Liberal groups protest GOP tax changes as filing deadline looms
With Monday’s deadline for filing income tax returns fast approaching, several liberal advocacy groups want to remind taxpayers that some of them will pay more this year under Republican-led tax changes.
Progress N.C. Action held a news conference Thursday at the Legislative Building to criticize Republican lawmakers’ decision to eliminate certain tax deductions, lower corporate income tax rates and expand sales taxes to more services, such as car repairs.
“Gov. McCrory says that he has lowered taxes, but based on this list here, that’s just not true,” Progress spokesman Logan Smith said, pointing to a list of new sales taxes that started last month. “Gov. McCrory has raised taxes on working families.”
The state budget approved last year will drop the personal income tax rate from 5.75 percent to 5.499 percent in 2017. And the standard deduction will increase, meaning a married couple filing jointly won’t owe income taxes on their first $15,500 in income, up from $15,000.
Those changes will result in savings of about $50 or less for households with less than $30,000 a year in income, or about 10 percent of their tax burden, according to legislative projections. Meanwhile, new sales taxes began March 1 on car repairs and other repair, maintenance and installation services where contractors already charge sales taxes on parts.
“This tax swap shifts the burden away from those who can most afford it onto those who can least afford it,” said Tazra Mitchell, a tax policy analyst at the liberal N.C. Justice Center. “That’s not how you build an economy that works for all.”
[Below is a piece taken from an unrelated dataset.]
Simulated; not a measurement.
{"series": "Short-range repulsion between Zn and another atom", "what_changes": "the other atom's element", "about": "These values are gathered from the members' own records, and the series may have further members that aren't given here. A pair of members is compared in the methods that have both. The methods disagree on it if two put it in opposite orders, each by more than any stated margin, and it's otherwise too close to tell if one is within that margin. Signs are counted likewise. A percentage is null where the mean size is within the margin. Agreement between methods doesn't show that they're right.", "quantities": [{"quantity": "the closest approach at 10 eV, in Å", "methods_and_checks": [{"for": ["H", "He", "Li", "Be", "B", "C", "N", "O", "F", "Ne", "Na", "Mg", "Al", "Si", "P", "S", "Cl", "Ar", "K", "Ca", "Sc", "Ti", "V", "Cr", "Mn", "Co", "Ni", "Zn", "Ga", "Ge", "As", "Se", "Br", "Kr", "Sr", "Y", "Zr", "Nb", "Mo", "Ru", "Rh", "Pd", "Ag", "Cd", "In", "Sn", "Sb", "Te", "I", "Xe", "Cs", "Ba", "La", "Lu", "Hf", "Ta", "W", "Re", "Os", "Ir", "Pt", "Au", "Hg", "Tl", "Pb", "Bi"], "about": "All-electron calculations in PySCF, spin-unrestricted, with scalar relativity (spin-free X2C), Gaussian nuclei, density fitting and no spin–orbit coupling. The basis is Dyall's uncontracted all-electron triple-zeta one, to which we added even-tempered diffuse functions, and d and f functions in its gaps. It has no counterpoise correction. Of the functionals, r²SCAN is the main one, and only ωB97M-V has a term for dispersion. At each distance r²SCAN searched the spins and the numbers of filled σ, π, δ and φ orbitals, in the like double-zeta basis, with real orbitals and the symmetry C2v. It moved one electron at a time, tried the neighbouring distances' configurations and orbitals, and tried opposite spins on the two atoms. The other methods ranked up to twelve of its configurations within 2 eV of its lowest, in that basis. Its own lowest few and each of theirs were then run in the triple-zeta basis, where each method gives its lowest. They all start from r²SCAN's orbitals, so they can miss a state that it puts higher or lacks, as where Hartree–Fock would part the two spins further, or slide into another of the same symmetry. For each free atom, up to eight within 2 eV were run in every method. A d-block atom was also run from every high-spin filling of its s and d orbitals, and of their hybrids. Under about 100 eV, Hartree–Fock then made a like search of its own for the pair, and gives the lower of its two results. MP2 and CCSD(T) weren't run on that search's states. The turning point of a head-on collision with that energy in the centre-of-mass frame, by interpolating each method's energies. MP2 and CCSD(T) freeze the inner shells of heavy pairs. Hartree–Fock has no correlation, so it's also tallied apart. Pairs of noble gases missed our check against 26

In response to Thursday’s event, the N.C. Republican Party issued a statement praising the GOP’s approach to taxes.
“Gov. Pat McCrory and the General Assembly have instituted historic tax reform that has grown the state’s economy, brought more business to the state and put money back in the wallets of hard-working North Carolina families,” executive director Dallas Woodhouse said.
Democrats argue that many taxpayers aren’t seeing it that way. They pointed to a recent poll from the left-leaning firm Public Policy Polling that found that 54 percent of voters believe their state taxes have increased in recent years – while only 9 percent said their state tax burden has decreased and 32 percent didn’t notice a change.
“The tax raises today are just incredible,” said Jan Fagerberg, a Raleigh small business owner who spoke at the news conference. “We cannot afford all this.”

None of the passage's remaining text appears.